The only solution to this is to reference only the needed columns in SELECT SQL queries, even when the data from all of the columns is actually need. . This way, besides preventing the query from taxing database resources in order to return unnecessary data and speeding up query execution plan, the queries will become more transparent and thus easier to troubleshoot.

Now, here comes the real catch – all of this seems easy enough on paper, but in reality, this means that it will be needed to often look at scripts where to explicitly name 20+ columns. This process is not only tedious, it’s very error-prone and hence, frustrating.

This is where ApexSQL Refactor comes to play.

ApexSQL Refactor is a SQL Server Management Studio and Visual Studio add-in which formats and refactors SQL code using nearly 15 code refactors and over 200 formatting options.
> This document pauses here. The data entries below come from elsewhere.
Cu5 -0.00067 -0.00154 0.00136
Cu6 -0.00172 0.00151 0.00129
Cu7 -0.00101 -0.00116 -0.00076
Cu8 0.00307 -0.00014 -0.00285
Cu9 0.00209 0.00303 0.00125

Cl5 moved by 0.00583 0.00437 0.01311
B1 -0.00197 -0.00254 0.00174
B2 0.00206 -0.00056 0.00012
Al1 -0.00854 0.05363 0.01794
Al2 -0.00024 -0.00158 0.00161
Al3 -0.00259 0.00166 0.00105
P1 0.00049 -0.00264 -0.00006
P2 0.00013 -0.00061 -0.00118
Cl1 -0.00128 -0.00288 0.00240
Cl2 0.00157 0.00081 -0.00100
Cl3 -0.00059 0.00290 0.00178
Cl4 0.00029 0.00251 0.00050
Cl5 -0.00383 -0.05121 -0.05656
Cl6 0.00065 -0.00669 0.00058
Cl7 -0.00490 0.00426 0.00211
Cl8 0.00442 0.01027 0.00210
Cl9 -0.00175 0.00041 -0.00137
Cl10 0.00026 -0.00254 -0.00235
Cl11 -0.00084 -0.00140 -0.00035
Cl12 -0.00305 -0.00059 0.00614
Cl13 0.00208 0.00029 -0.00019
Cl14 0.00109 0.00086 -0.00189
Cl15 0.00180 -0.00176 -0.00022
Cl16 0.00005 0.00028 -0.00060
Cl17 -0.00060 0.00043 0.00077
Cl18 -0.00001 -0.00040 0.00042
Cl19 0.00020 -0.00116 0.00027
Cl20 0.00054 0.00043 0.00113
Cl21 -0.00096 -0.00219 -0.00274
Cl22 0.00086 0.00225 -0.00169
Cl23 -0.00193 0.00094 0.00194
Cl24 0.00150 0.00229 0.00022
Cl25 0.00179 -0.00162 -0.00191
Cl26 0.00104 0.00094 -0.00133
Cl27 0.00047 0.00133 0.00004
Cl28 0.00866 0.00263 0.00548
Cl29 0.00038 0.00052 0.00010
Cl30 0.00036 -0.00067 0.00000
Cl31 -0.00055 0.00042 0.00038
Cl32 -0.00264 -0.00038 -0.00075
Cl33 -0.00104 -0.00065 -0.00018
Cl34 -0.00260 -0.00236 -0.00028
Cl35 -0.00060 -0.00089 0.00173
Cl36 -0.00104 -0.00119 0.00298
Co1 0.00074 -0.00064 -0.00057
Co2 -0.00107 0.00370 0.00079
Cu1 0.00541 -0.01041 0.01718
Cu2 -0.00117 0.00124 0.00166
Cu3 0.00213 0.00032 0.00025
Cu4 0.00120 -0.00011 -0.00108
Cu5 0.00018 0.00032 0.00175
Cu6 -0.00081 0.00028 0.00141
Cu7 -0.00098 -0.00146 -0.00115
Cu8 0.00337 -0.00077 -0.00125
Cu9 0.00188 0.00397 0.00215

Cl5 moved by -0.00583 -0.00437 -0.01311
B1 -0.00183 -0.00171 0.00270
B2 0.00239 0.00133 0.00340
Al1 0.01016 -0.05151 -0.01885
Al2 -0.00239 -0.00192 -0.00141
Al3 -0.00077 0.00080 -0.00224
P1 0.00079 -0.00020 -0.00050
P2 -0.00083 -0.00073 -0.00001
Cl1 -0.00095 -0.00274 0.00262
Cl2 0.00180 0.00037 -0.00041
Cl3 -0.00046 0.00278 0.00184
Cl4 -0.00213 -0.00040 0.00002
Cl5 0.00445 0.04831 0.05540
Cl6 -0.00082 0.00580 -0.00175
Cl7 0.00457 -0.00209 0.00036
Cl8 -0.00269 -0.01088 -0.00010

It expands wildcard, fully qualifies object names, renames SQL database objects and parameters without breaking dependencies and much more.

To replace the * wildcard with the list of the referenced column names:

  1. Open the SQL script in SQL Server Management Studio or Visual Studio
  2. From the ApexSQL menu click the ApexSQL Refactor from the list
  3. Select the Wildcard expansion command

For example:

Before:
SELECT *
FROM SalesLT.Address
After:
SELECT Address.AddressID,
       Address.AddressLine1,
       Address.AddressLine2,
       Address.City,
       Address.StateProvince,
       Address.CountryRegion,
       Address.PostalCode,
       Address.rowguid,
       Address.ModifiedDate
FROM SalesLT.Address

The Wildcard expansion code refactor of ApexSQL Refactor is an effective way to improve SQL query performance and prevent errors related to wildcards in SELECT statements as well as improving the quality and readability of SQL code.
 

April 4, 2013